Part-poet, part-rocker, and full of intellectual angst, Cave has the rare staying power that defines an indie god. “Dig, Lazarus, Dig!!!” is the 14th studio album put out by Nick Cave and the Bad Seeds, who originally formed in 1983. The shock of glossy black hair that has marked Cave’s appearance from the get-go may have thinned a bit, overpowered by a bushy ironic moustache, but the raw passion — for experimental rhythms, intricate wordplay, engaged performance — is still there, and that’s what counts.
The title track from the latest album is a cleaner, more pop-inspired tune than Cave fans are used to. That song, like many from the album, carries its weight on inspired lyrics that verge on top quality prose.

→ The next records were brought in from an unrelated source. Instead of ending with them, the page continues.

First-principles data

Task: estimate the RPBE//rev-vdW-DF2 result for the reaction Al(N(CH3)2)(CH3)2* → Al(CH3)2* + N(CH3)2* on Mo(110) (remark: this method puts whole depositions too far uphill).
Answer: reaction energy (each species adsorbed separately) -0.15 eV

Task: estimate the RPBE//r2SCAN+rVV10 result for the reaction H* + H* → H2(g) (recombinative desorption) at the two atoms of the upper terrace's last dimer (Si-H and Ge-H) on stepped Si(001)-(2×1) (rebonded SB steps, otherwise clean) (4.73 nm² cell) (remark: not checked against measurements; other bonds change too; the steps were kept buckled, though a level form with spins is lower in some methods).
Answer: reaction energy (to the separated products) 1.13 eV

Task: estimate the PBE0-D3(BJ) on r2SCAN+rVV10 geometries result for the reaction Si-O + H2O → Si-OH + H-O of one molecule with one Si-O bond in Hf2Si2O5N2 (amorphous) (at one 1.64 Å bond picked for a low transition state, with the attacked Si bonded to 3 O and 1 N, and the leaving O to 1 Si and 2 Hf at angles of 90° and 138° to the bond) (remark: the same calculation in r2SCAN+rVV10 missed its lab check on reaction energies; a learned potential made the glass; other bonds change too; the search is unsure in glasses with a metal; the attacked bond doesn't fully break).
Answer: reaction energy (from the free gas and the empty glass, negative if favourable) -0.37 eV

Q: What does r2SCAN+rVV10 give for the reaction Hf(OtBu)4 → C16H35HfO4* + H* (by C-H scission; Hf(OtBu)4 = tetrakis(tert-butoxo)hafnium) at a full inhibitor layer of 3-hexyne (bound by hexyne → C6H9* + ½ H2; 3.4 per nm²), less one molecule per cell, on clean W(110) surface (1.48 nm² cell) (remark: not checked against measurements)?
A: The reaction energy (from the separated reactants to the adsorbed products) is -1.15 eV.

Q: What does optB88-vdW//rev-vdW-DF2 give for the reaction Ir(Cp)* → Ir* + (Cp)* on Ir(211) (remark: this method puts whole depositions too far uphill)?
A: The reaction energy (each species adsorbed separately) is -0.01 eV.

Task: estimate the optB88-vdW//r2SCAN+rVV10 result for the reaction [C4H9S]* + Hf(NMe2)4 → NMe2* + [C4H9S]Hf(NMe2)3 (Hf(NMe2)4 = tetrakis(dimethylamido)hafnium) at a full inhibitor layer of butanethiol (bound by BuSH + OH* → C4H9S* + H2O; 3.1 per nm²), less one molecule per cell, on amorphous Ta2O5 with 4.7 OH/nm² (1.27 nm² cell) (remark: not checked against measurements; one patch of a glass that a learned potential made; the slab has a lower form).
Answer: reaction energy (from the separated reactants to the adsorbed products) -1.72 eV and reaction energy (from the separated reactants to the separated products) -0.21 eV

Task: estimate the ωB97M-V//r2SCAN+rVV10 result for the reaction N-H* + MoO2Cl2 → N-MoO2Cl* + HCl at a full inhibitor layer of benzotriazole (bound by benzotriazole + NH2* → C6H4N3* + NH3; 3.4 per nm²) on amorphous Si3N4 surface with 4.3 NH2 nm⁻² and 4.3 NH nm⁻² (1.16 nm² cell) (remark: not checked against measurements; its edge-sharing tetrahedra may be unusually reactive; one patch of a glass that a learned potential made; other bonds change too; the by-product is still bonded; the slab has a lower form).
Answer: reaction energy (from the separated reactants to an intermediate that still holds the by-product) -0.25 eV

Task: estimate the optB88-vdW//rev-vdW-DF2 result for CH3C(CH)NC(CH3)(O)NC(CH2)CH2* → CH3C(CH)NC(CH3)NC(CH2)CH2* + O* on Cu(111) (remark: not checked against measurements).
Answer: reaction energy (each species adsorbed separately) -0.70 eV

Q: What does optB88-vdW//rev-vdW-DF2 give for Cl atom transfer from adsorbed AlCl2I to the Al-terminated Al3Ta(110) surface, leaving AlClI* (remark: this method puts whole depositions too far uphill)?
A: The reaction energy (each species adsorbed separately) is 0.46 eV.

Task: estimate the r2SCAN+rVV10//rev-vdW-DF2 result for the decomposition of chemisorbed or physisorbed Ti(NH2)F2 to surface-bound Ti(NH2)F and F on N/Ti-terminated TiN(100) (remark: this method puts whole depositions too far uphill).
Answer: reaction energy (each species adsorbed separately) 0.63 eV

Q: What does optB88-vdW//r2SCAN+rVV10 give for the reaction Hf(NMe2)4 → C8H23HfN4* + H* (by C-H scission; Hf(NMe2)4 = tetrakis(dimethylamido)hafnium) at a full inhibitor layer of butanethiol (bound by BuSH → C4H9S* + ½ H2; 5.7 per nm²), less one molecule per cell, on bare Ru(0001) (1.57 nm² cell) (remark: not checked against measurements; a product has no bond to the surface, and might desorb)?
A: The reaction energy (from the separated reactants to the adsorbed products) is 0.42 eV.

Task: estimate the rev-vdW-DF2 result for the surface reaction AlI_ad → Al_ad + I_ad on the Al termination of Al3Ti(110) (remark: this method puts whole depositions too far uphill).
Answer: reaction energy (each species adsorbed separately) 0.14 eV

Task: estimate the RPBE//rev-vdW-DF2 result for SiBr2CH3* → SiBrCH3* + Br* on the Si-terminated C54-TiSi2(111) surface (remark: not checked against measurements).
Answer: reaction energy (each species adsorbed separately) -0.12 eV

Q: What does r2SCAN+rVV10//rev-vdW-DF2 give for the reaction RhF6* + Si* → RhF5* + SiF* on Si-terminated MnP-type RhSi(011) (axes b < a < c) (remark: this method puts whole depositions too far uphill)?
A: The reaction energy (each species adsorbed separately) is -2.67 eV.

Task: estimate the ωB97M-V//r2SCAN+rVV10 result for the reaction [C2F3O2]* + MoO2Cl2 → Cl* + [C2F3O2]MoO2Cl at a full inhibitor layer of CF3COOH (bound by CF3COOH + OH* → C2O2F3* + H2O; 3.4 per nm²), less one molecule per cell, on amorphous SiO2 with 4.1 OH/nm² (1.45 nm² cell) (remark: not checked against measurements; one patch of a glass that a learned potential made; the slab has a lower form).
Answer: reaction energy (from the separated reactants to the adsorbed products) 0.01 eV and reaction energy (from the separated reactants to the separated products) 0.53 eV

Task: estimate the r2SCAN+rVV10//rev-vdW-DF2 result for the reaction SiCl2* → SiCl* + Cl* on Ni-terminated δ-Ni2Si(100) (axes b < a < c) (remark: not checked against measurements).
Answer: reaction energy (each species adsorbed separately) -0.01 eV

Task: estimate the RPBE//rev-vdW-DF2 result for the rearrangement of surface-bound C6 from its cyclic to its open-chain isomer on the Rh (111) facet (chain-C6: a chain of bare carbon atoms, ring-C6: a ring of bare carbon atoms) (remark: not checked against measurements).
Answer: reaction energy (each species adsorbed separately) -0.43 eV

Task: estimate the optB88-vdW//rev-vdW-DF2 result for the elementary step CH3NH* + * → CH3* + NH* on tetragonal WSi2(112) with Si termination (remark: not checked against measurements).
Answer: reaction energy (each species adsorbed separately) -0.82 eV

Q: What does optB88-vdW//rev-vdW-DF2 give for the reaction HI* → H* + I* on Al/Ni-terminated NiAl(110) precovered with 4.3 I per nm² (0.94 nm² cell) (remark: not checked against measurements)?
A: The reaction energy (each species adsorbed separately) is -1.05 eV.

Task: estimate the rev-vdW-DF2//r2SCAN+rVV10 result for the etch step (*Si)GeCl3 + Cl(g) → *Si• + GeCl4(g) (Cl• breaking the last Ge-Si back bond, from the Ge side; once the site has reacted with 2 Cl2; Ge in place of the reacting Si atom) on Si(100)-(2×1), with one Cl on each dimer atom (1.18 nm² cell) (remark: not checked against measurements; includes the strain of a crowded layer; its electronic state is in doubt; without the halogen atom's spin-orbit coupling).
Answer: reaction energy (from the separated reactants to the adsorbed products, before desorption) -3.86 eV

Q: What does optB88-vdW//r2SCAN+rVV10 give for the reaction O-[C4H12NSi]* + MoCp2H2 → O-MoH(C5H5)2* + [C4H12NSi]H (MoCp2H2 = bis(cyclopentadienyl)dihydridomolybdenum) at a full inhibitor layer of bis(dimethylamino)dimethylsilane (bound by SiMe2(NMe2)2 + H* → SiC4H12N* + C2H7N; 1.8 per nm²) on amorphous Al2O3 with 7.2 OH/nm² (1.11 nm² cell) (remark: not checked against measurements; one patch of a glass that a learned potential made; the separated products may be too high; the slab has a lower form)?
A: The reaction energy (from the separated reactants to the separated products) is 1.87 eV.

Task: estimate the optB88-vdW//rev-vdW-DF2 result for the reaction CH2N* → HCN* + H* on Si-terminated Mo5Si3(110) (remark: not checked against measurements).
Answer: reaction energy (each species adsorbed separately) 0.46 eV

Task: estimate the r2SCAN+rVV10 result for the reaction Si-O + HF → Si-F + H-O of one molecule with one Si-O bond in H-free amorphous silicon oxycarbide with 9 at.% C (Si42C10O64 model) (mean over 3 typical bonds) (remark: this method missed its lab check on reaction energies; the glass is a bond-switching model; at some sites the attacked bond doesn't fully break).
Answer: reaction energy (from the free gas and the empty glass, negative if favourable) 0.24 eV

Task: estimate the r2SCAN+rVV10//rev-vdW-DF2 result for CH3NH* dissociation to CH3* + NH* on NbSi2(10-12)-Si (remark: not checked against measurements; the surface itself rearranges).
Answer: reaction energy (each species adsorbed separately) -0.77 eV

Fans will be hoping for a taste of the old as well as the new at the Moscow show. Cave obliged at last month’s Glastonbury festival, where he charmed the audience with the songs that have defined his work — “Tupelo,” “There She Goes My Beautiful World,” “Deanna.”
He also caused quite a stir — what does this say about the times we live in? — by dedicating his set to Farrah Fawcett instead of Michael Jackson. “Cave Snubs Jackson Tribute in Favour of Fawcett,” read the headlines across London the next day.
The Aussie rocker has a pretty big Russian following, owing, most likely, to his unrivalled ability to brood. The blogosphere is alive with laments that the show will be 18+, and goths will likely be in full abundance. But that’s no reason to stay away and miss seeing a master at work.